═══ Supplied text ═══
The Lester File

Sunday, July 30, 2006

Varanasi



Trains are an interesting mode of transportation in any country, but I would probably venture to assure that no travel by train is more interesting or educational than training it in Asia. Whereas the Western world tends to fly more often, Asians for the most part move long distances on trains. We've spent weeks of our lives on trains all throughout Asia, including China, Malaysia, Singapore and India these past few months, but the most memorable overnight train ride I ever took was our first attempt in India. Up until we arrived in Rajasthan (the desert) we'd been flying to cover distances more quickly. We bought the cheapest, high-end seat, ensuring us a place to sleep and "A/C", which turned out to be a fan and an open window. The set-up was not unbearable, but it was definitely hot. Quickly though, we realized that having open windows in the desert would pose a problem, especially when the wind began to blow around 10pm. We were stretched out on our sleeper mats, no blankets, no pillow, one eye open and one hand on our bags. As the night wore on, sleep was elusive except in short spells. The sand from the endless, monsoon-thirsty desert kicked up into our seats covering us with a gritty, dry film that invaded our mouths, ears, noses, and eyes. When we finally reached Jaisalmer, the sand had gathered in mini dunes around our bodies. It actually outlined our lying positions.
═══
### Problem requirements
List every country named in the text on train travel in Asia, in the order they appear.
═══ Available data ═══
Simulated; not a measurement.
{"formula": "RuAgSb6", "space_group": "C2/m", "property": "Mössbauer parameters", "of": {"nucleus": "121Sb"}, "method": {"name": "r²SCAN+rVV10", "program": "dft", "known_error": "In our tests its isomer shifts missed 16 measured ones by 0.5 mm/s on average, and its quadrupole couplings missed 83 measured ones of various elements, three of them Sb's, by 10% in the median."}, "notes": ["The parameters are for atoms at rest. Velocities are for the γ ray of 37.13 keV. The coupling is eQVzz, for the ground level's tabulated quadrupole moment Q of −543 mb (Stone, IAEA, INDC(NDS)-0833, 2021). A site's number counts its element's sites in the structure's order.", "The isomer shift is against InSb, from the density at the nucleus by a straight line that is fitted to the measured shifts of 16 sites. In our tests that line put InSb itself at +0.47 mm/s, and not at zero. How well it ranks similar crystals hasn't been tested.", "Spin–orbit coupling is left out, which can move the gradients at and beside Sb. In our tests it moved some heavy elements' by next to nothing, and Bi's in Bi₂Se₃ by over half."], "structure": {"cell": {"a": 13.325, "b": 9.392, "c": 9.479, "beta": 134.18}, "sites": [["Ru", "4e", 0.25, 0.25, 0], ["Ag", "4f", 0.25, 0.25, 0.5], ["Sb", "4i", 0.1399, 0, 0.2913], ["Sb", "4i", 0.1694, 0, 0.0173], ["Sb", "8j", 0.0105, 0.3467, 0.856], ["Sb", "8j", 0.1508, 0.1562, 0.6631]], "relaxed_in": "r²SCAN+rVV10", "starting_structure": "a calculated one from the Alexandria database"}, "values": {"sites": {"Sb1": {"isomer_shift_mm_per_s": -1.68, "quadrupole_coupling_mm_per_s": 3.11, "Vzz_1e21_V_per_m2": -7.1, "asymmetry": 0.52, "Vzz_axis": "at 62° to its shortest bond (to Ag)"}, "Sb2": {"isomer_shift_mm_per_s": -0.55, "quadrupole_coupling_mm_per_s": 12.54, "Vzz_1e21_V_per_m2": -28.6, "asymmetry": 0.69, "Vzz_axis": "along b"}, "Sb3": {"isomer_shift_mm_per_s": -1.07, "quadrupole_coupling_mm_per_s": 8.67, "Vzz_1e21_V_per_m2": -19.8, "asymmetry": 0.28, "Vzz_axis": "towards a neighbouring Ru"}, "Sb4": {"isomer_shift_mm_per_s": -1.06, "quadrupole_coupling_mm_per_s": 7.79, "Vzz_1e21_V_per_m2": -17.8, "asymmetry": 0.52, "Vzz_axis": "towards a neighbouring Ru"}}, "mean_isomer_shift_mm_per_s": -1.08}, "ground_state": {"method": "r²SCAN+rVV10", "program": "dft", "energy_above_hull_meV_per_atom": 73, "magnetic_order": "none"}, "notes_on_the_results": {"notes": ["By Löwdin's projections, Sb2's valence shell holds 1.66 s and 3.18 p electrons, of which the p orbital along the axis of Vzz holds 1.22 electrons, and the two across it 0.98 each on average; Sb3's valence shell holds 1.72 s and 3.28 p electrons, of which the p orbital along the axis of Vzz holds 1.20 electrons, and the two across it 1.04 each on average; Sb4's valence shell holds 1.72 s and 3.27 p electrons, of which the p orbital along the axis of Vzz holds 1.18 electrons, and the two across it 1.05 each on average. These counts move charge from anions to cations, so they compare only between sites with like neighbours, and to about 0.03 electron. In our tests such counts followed large changes of a gradient, but not always those of about 10%. In a few test crystals an s electron was worth about −19 mm/s of shift, and a p electron +1."]}, "run_times": {"this_property": ["r²SCAN+rVV10 single point with electric field gradients, 2 runs (16 atoms): 35 s (6×6×6 k-mesh) and 61 s (500 k-points) on 16 vCPUs (Intel Xeon).", "r²SCAN+rVV10 single point (16 atoms, 6×6×6 k-mesh): 68 s on 16 vCPUs (Intel Xeon).", "Together these used 44 vCPU-minutes."]}}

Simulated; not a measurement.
{"formula": "LiTlHfCl6", "space_group": "P-31c", "property": "refractive index and optical absorption", "method": {"name": "r²SCAN+rVV10 by independent particles, moved to HSE06's gap, without excitons, local fields, phonons or spin–orbit coupling", "program": "dft", "known_error": "In our tests on 54 crystals with direct gaps over 1.2 eV, it missed the refractive index measured below the gap by 3% on average, while Abbe numbers were about a quarter too high, and absorption near the edge was often only half the measured."}, "notes": ["If p, d or f levels of Tl form a band edge, spin–orbit coupling mixes them, which can brighten a weak or forbidden transition, though not one that parity forbids.", "The onsets rest on HSE06's gap, which is too narrow in such halides, and leave out excitons, which lower a real edge and so take back part of that error. In our tests on five, that gap lay from 1.5 eV under the measured edge of absorption to 0.3 above it.", "In our tests on five halides of Tl or Pb, HSE06's gap with the coupling was 0.4 to 1.0 eV narrower than the measured one.", "The remaining notes are on the crystal's structure and ground state.", "The gap of a halide in r²SCAN+rVV10 is typically 25 to 35% too narrow, by our tests.", "With spin–orbit coupling a gap in r²SCAN+rVV10 is usually too narrow, so it needn't be nearer the real one than the gap without."], "caution": "Some of these results are doubtful; see the notes after them.", "values": {"refractive_index_at_long_wavelengths": 1.84, "electronic_permittivity": 3.39, "refractive_index_at_589_nm": 1.89, "refractive_index_at_589_nm_by_polarisation": {"across c": 1.88, "along c": 1.91}, "birefringence_at_long_wavelengths": 0.027, "birefringence_at_589_nm": 0.033, "abbe_number": 25, "onset_of_direct_absorption_at_1_per_μm_eV": 4.65, "onset_above_band_gap_eV": 0.32, "onset_of_direct_absorption_at_10_per_μm_eV": 4.76, "direct_absorption_at_589_nm_per_μm": 0, "efficiency_of_an_ideal_solar_cell_0.5_μm_thick_by_direct_absorption_percent": 0.0}, "structure": {"cell": {"a": 6.511, "c": 13.656}, "sites": [["Li", "2c", "1/3", "2/3", 0.25], ["Tl", "2b", 0, 0, 0], ["Hf", "2d", "2/3", "1/3", 0.25], ["Cl", "12i", 0.0101, 0.3784, 0.6458]], "relaxed_in": "r²SCAN+rVV10", "starting_structure": "a calculated one from the Alexandria database"}, "ground_state": {"method": "r²SCAN+rVV10", "program": "dft", "energy_above_hull_meV_per_atom": 35, "magnetic_order": "none"}, "notes_on_the_results": {"notes": ["Every transition is moved up by 0.72 eV, which makes the least direct gap 4.58 eV, as in HSE06. The band gap in HSE06 is 4.32 eV, and without phonons nothing is absorbed between the two.", "The transition across r²SCAN+rVV10's least direct gap, at Γ, is weak: its Kane energy 2|p|²/m is 0.56 eV, as a mean over polarisations (0.84 across c and 0.00 along c). That is summed over the 2 transitions within about 0.03 eV of the lowest. The first transition at that point whose mean Kane energy is 1 eV or more lies 0.92 eV higher.", "The polarisations' onsets lie close together: their spread, from where one reaches 1 per μm to where all do, is 0.08 eV.", "Up to 12 eV, the mean ε₂, smoothed by 0.1 eV, has 5 peaks, of which the lowest in energy and the most prominent are 2.4 at 4.9 eV, 5.0 at 6.0 eV, 3.4 at 7.5 eV and 3.6 at 11.0 eV.", "Spin–orbit coupling, which is left out, narrows the least direct gap by 0.15 eV, and may move the onsets by as much."]}, "run_times": {"this_property": ["HSE06 single point with band energies (18 atoms, 12 k-points, bands at 5 k-points): 38 s on 16 vCPUs (Intel Xeon).", "r²SCAN+rVV10 single point with independent-particle optics (18 atoms, 48 k-points, 184 bands, k·p interpolation between the k-points): 58 s on 4 vCPUs (Intel Xeon).", "r²SCAN+rVV10 single point with independent-particle optics (18 atoms, 48 k-points, 1 k-point for the optics, 54 empty bands): 59 s on 4 vCPUs (Intel Xeon).", "Together these used 18 vCPU-minutes."]}}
═══
### Answer to the exercise
China, Malaysia, Singapore, India